DME’s membrane filtration system, on the other hand, is a newly designed system that takes fully-fermented beer and removes the alcohol. So far, three systems have been installed in Canada, one in the United States and two in Australia. The benefit of DME’s system is that brewers make beer as they always have, using all the normal ingredients and recipes they are familiar with. There is no risk of cross-contamination or diastaticus since the beer is fully fermented, so pasteurization is not needed and all of the esters created by fermentation are present.

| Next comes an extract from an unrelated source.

According to lab measurements, Si (acceptor -/0, substitutional, for Pt) has a defect level below the conduction band of 0.23 eV. According to lab measurements, Ge (double acceptor, n-type, electron-irradiated, for Frenkel pair) has a defect level below the conduction band of 0.14 eV. According to lab measurements, C (Fd-3m, film, diamond, donor, {100} CVD film, thermal activation energy, for P) has a defect level below the conduction band of 0.57 eV. In the laboratory, SiC (P63mc, film, 6H, proposed assignment, another nonequivalent site, N-doped epilayer, irradiated, for Si vacancy) shows a defect level below the conduction band of 0.64 eV. According to lab measurements, Si (amorphous, acceptor, 0/- transition, approximate centre of broad defect band, from mobility edge, for dangling bond) has a defect level below the conduction band of 0.4 eV. In the laboratory, Si (acceptor, approximate, for divacancy-oxygen complex) shows a defect level below the conduction band of 0.2 eV. According to lab measurements, InP (electron trap, LEC n-type after rapid thermal annealing, for P vacancy) has a defect level below the conduction band of 0.43 eV. According to lab measurements, Si (for Cu) has a defect level below the conduction band of 0.5 eV. According to lab measurements, Si (Cu-related level, n-type, Cu diffused at 1000 C for 30 min, for Cu) has a defect level below the conduction band of 0.4 eV. In the laboratory, Si (electron trap E170', more H atoms than E170, for Ti-H complex) shows a defect level below the conduction band of 0.38 eV. According to lab measurements, GaN (for N interstitial) has a defect level below the conduction band of 1.2 eV. According to lab measurements, CaF2 (2+ ground state, optical photoionization threshold, for Tm, 298 K) has a defect level below the conduction band of 2.75 eV. According to lab measurements, Si (dislocated crystal, for dislocation) has a defect level below the conduction band of 0.42 eV. According to lab measurements, Si (-/0 transition, emission activation energy, for phosphorus-vacancy pair) has a defect level below the conduction band of 0.43 eV. According to lab measurements, Si (donor, optical ionization energy, for Sb) has a defect level below the conduction band of 0.0426 eV. In the laboratory, Si (donor, substitutional, for P, 300 K) shows a defect level below the conduction band of 0.044 eV. According to lab measurements, GaAs (donor, for As antisite (As on Ga site)) has a defect level below the conduction band of 0.75 eV. According to lab measurements, CdF2 (Fm-3m, fluorite, donor, Sm on Cd site, after heating in Cd vapor, for Sm) has a defect level below the conduction band of 0.085 eV. In the laboratory, GaP (donor, P site, for Te) shows a defect level below the conduction band of 0.09 eV. In the laboratory, Si (for As-vacancy pair) shows a defect level below the conduction band of 0.47 eV. According to lab measurements, Ge (Fd-3m, diamond cubic, donor, for Sb) has a defect level below the conduction band of 0.009 eV. According to lab measurements, CdS (donor, for Ga) has a defect level below the conduction band of 0.03 eV. In the laboratory, Si (acceptor, first of two levels, approximate, for PtH2 complex) shows a defect level below the conduction band of 0.1 eV. According to lab measurements, GaN (donor, thermal energy without capture barrier, electron-irradiated, probable assignment, for N vacancy) has a defect level below the conduction band of 0.06 eV.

At Tool Shed, Sherman thinks about the path that led them to where they are today, with non-alcoholic brands forming a very substantial portion of sales. “At our core, we love using local barley and showcasing that flavour,” he said. “Breweries from around the world buy Canadian barley and non-alcoholic beer lets us take that barley to new audiences. The alcohol content doesn’t enter into the conversation.”

“Demand keeps growing,” said Johnston. “I was a skeptic, but now I’m a believer. You can make great tasting non-alcoholic beer. Craft beer drinkers are looking for great tasting products. That’s what matters.”